What do you do for a living? Do you think your job relates to your art practice in a significant way?
For the last two years I was teaching, but now that I've moved to New York I'm looking for a teaching position on the east coast. So that would definitely tie directly to my art practice. Other than that, my work is my work.
Who are your key artistic influences?
All of my Facebook friends.
Do you talk, email, or chat with other artists frequently? With anyone in particular? Have you met in real life?
I've been fortunate enough to meet a lot of people in real life. That said most of the action happens over gchat. I don't really want to name names, because I think I already have a habit of doing that. The links section of my new site can expose all of that, and it's a safe bet anyone I've mentioned publicly in the last year is someone I check in with regularly.
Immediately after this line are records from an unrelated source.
DFT results

According to hybrid DFT (HSE06), AgScSe2 (10-10) (No. 164) (13.4 Å thick layer) has a VBM depth below vacuum of 5.97 eV.
According to DFT (LDA), a sheet of ordered Hf0.5Zr0.25Ti0.25Se2 (No. 3) (number of layers: 1) has a VBM depth below vacuum of 5.78 eV.
At the HSE03 level, a neutral F vacancy (Vac_{F}) (site 2 of 3) in a sheet of F8MgO2V2 (26-atom supercell) (remark: doubtful) shows a VBM depth below vacuum of 7.15 eV.
According to DFT-PBEsol, the (10-10) surface of MgCdZnS3 (P63mc) (10.3 Å film) has a VBM depth below vacuum of 4.39 eV.
At the HSE06@PBE level, IKO3 (010) (No. 11) (6.4 Å thick layer) shows a VBM depth below vacuum of 7.69 eV.
According to DFT (r2SCAN), a (110) film of TiVO4 (about 14 Å thick ({112} on the underlying tetragonal axes)) has a VBM depth below vacuum of 5.39 eV.
At the DFT (r2SCAN) level, ordered Ga0.75Al0.25N (11-20) (No. 160) (4.7 Å thick layer) shows a VBM depth below vacuum of 5.60 eV.
At the SOGGA level, a sheet of F2MnS6 (No. 12) (2 ML) (remark: not the ground state) shows a VBM depth below vacuum of 4.95 eV.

Experimentally, Ca3WO6 (P21/c) has a volume of 12.91 Å³/atom (diffraction). When Ca3WO6 (P21/c) is calculated with LDA, the volume is 12.2 Å³/atom.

Within DFT-r2SCAN, cubic cobalt ruthenium silicide (CoRu3Si8) [Pm-3m, #221] (remark: doubtful: it includes the strain energy of another functional's geometry) is found to have a ΔE_mix vs. Fm-3m CoSi2 and Fm-3m RuSi2 of -18.38 meV/atom.
Within DFT-PBEsol, the (100) surface of Au3Bi [Pmmn] (4.6 Å film) is found to have a work function Φ of 5.12 eV.
Within RPBE, orthorhombic iron nickel boride (FeNiB2) [Amm2, #38] is found to have a DOS near E_F (about ±0.2 eV) of 0.379 states/eV per atom, a ⟨v_F⟩ of 3.538 10⁵ m/s, a spin polarisation near the Fermi level of 12.60 % and a largest local spin magnetic moment μ_spin of 1.197 μB.
monoclinic Ti3CN2 (010) [C2/c, #15] (4.5 Å film) was studied in DFT-PBE (remark: doubtful: it includes the strain energy of another functional's geometry), where its surface energy σ equals 3.48 J/m^2.
Sn2S2SeTe [P3m1] was studied in PBE+D3 (remark: doubtful), where its DOS near E_F (about ±0.4 eV) equals 0.258 states/eV per atom.
Within DFT-PBE, C40 NbGe2 (0001) (11.4 Å film) is found to have a work function Φ of 4.24 eV.
monoclinic SnGe2SiO8 [P2, #3] was studied in DFT-PBE, where its m_e* equals 0.22 m₀.
Within DFT (LDA), a sheet of HfZr2SnS8 [Cm] (1 layer) is found to have a VBM depth below vacuum of 6.58 eV.
trigonal intermetallic RhPd2 (0001) [P-3m1, #164] (13.5 Å film) was studied in DFT-PBEsol, where its calculated energy band gap equals 0.00 eV.
rhombohedral InGaNSb (11-20) [R3m, #160] (5.8 Å film) was studied in MACE-MPA-0 (machine-learned potential), where its surface energy σ equals 0.41 J/m^2.
A neutral Se vacancy defect (site 1 of 3) in trigonal ordered CdSe0.75Te0.25 [P3m1, #156] (32-atom cell, from the pure elements) was studied in SCAN (remark: doubtful: it includes the strain energy of another functional's geometry), where its ΔE_f equals 3.16 eV.
Within PW91, marcasite-type FeP2 (010) [Pnnm, #58] (16.9 Å film) (remark: doubtful) is found to have a VBM depth below vacuum of 5.28 eV.
Within AM05, a sheet of HfZrS2Se2 is found to have an E_vac − E_CBM of 5.32 eV.
ThRh2 [P63/mmc] was studied in DFT-r2SCAN, where its DOS near E_F (about ±0.2 eV) equals 0.251 states/eV per atom.
As substituting for O in CuO [P42/mmc] (1 in 16) was studied in DFT-PBEsol, where its a-axis lattice constant equals 2.945 angstrom, its unit-cell edge length c equals 5.148 angstrom, its average nearest-neighbor distance at the 4-coordinate dopant site equals 2.246 angstrom and its lattice volume change on a per-atom basis equals 4.273 %.
Within DFT-r2SCAN, monoclinic cesium bismuth chloride (Cs4Bi3Cl3) [Cm, #8] (remark: doubtful) is found to have a DOS near E_F (about ±0.4 eV) of 0.552 states/eV per atom.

Have you collaborated with anyone in the art community on a project? With whom, and on what?
I collaborated with Brad Troemel on ASSEMBLY, the project that caused The Jogging to be deleted from Tumblr (and almost caused jstchillin's hosting service to delete that entire exhibition series for good). Right now he and I are also teaming up with Ben Schumacher to create a new show of Brad's work in November at Showroom MAMA in Rotterdam.
Do you actively study art history?
I wouldn't say it in those words, but I would say I actively pursue material (sometimes historical) that relates to my interests. And a decent percentage of the time that relates in some way to art.
Do you read art criticism, philosophy, or critical theory? If so, which authors inspire you?
Yes. Most recently I've devoted a lot of time to reading Kenneth Goldsmith's new book of essays, Uncreative Writing, which in my opinion is “required reading,” especially for Rhizome's interests. It's easy to forget that in addition to all of the GIFs and Photoshop renderings going on in visual art right now there are some terrifically interesting and complex things happening in writing and poetry, which often relate directly to visual practices.
I also like this group Tiqqun & the Invisible Committee—what I've been able to find in English of it, anyway—that I heard about through a blog post by Alex Galloway. A lot of things on e-flux (including staples like Boris Groys). Come to think of it a significant percentage of what Sternberg Press publishes from Berlin. Critical Art Ensemble. Anything I can find on AAAARG that looks worthwhile.
Are there any issues around the production of, or the display/exhibition of new media art that you’re concerned about?
I've always hated how in most exhibition spaces it's absolutely impossible to make a display surface (screen or projection) and the computer supporting it blend in with the white cube. Monitors in exhibitions are usually absolutely terrible as every element of their design, branding, &c. holds certain connotations to visitors. Projections are easier but never bright enough. Since the point of the white cube is essentially to fake an idea of a blank slate or open field, this is either problematic or renders the white cube laughable. For some art, you're best off checking it out on YouTube.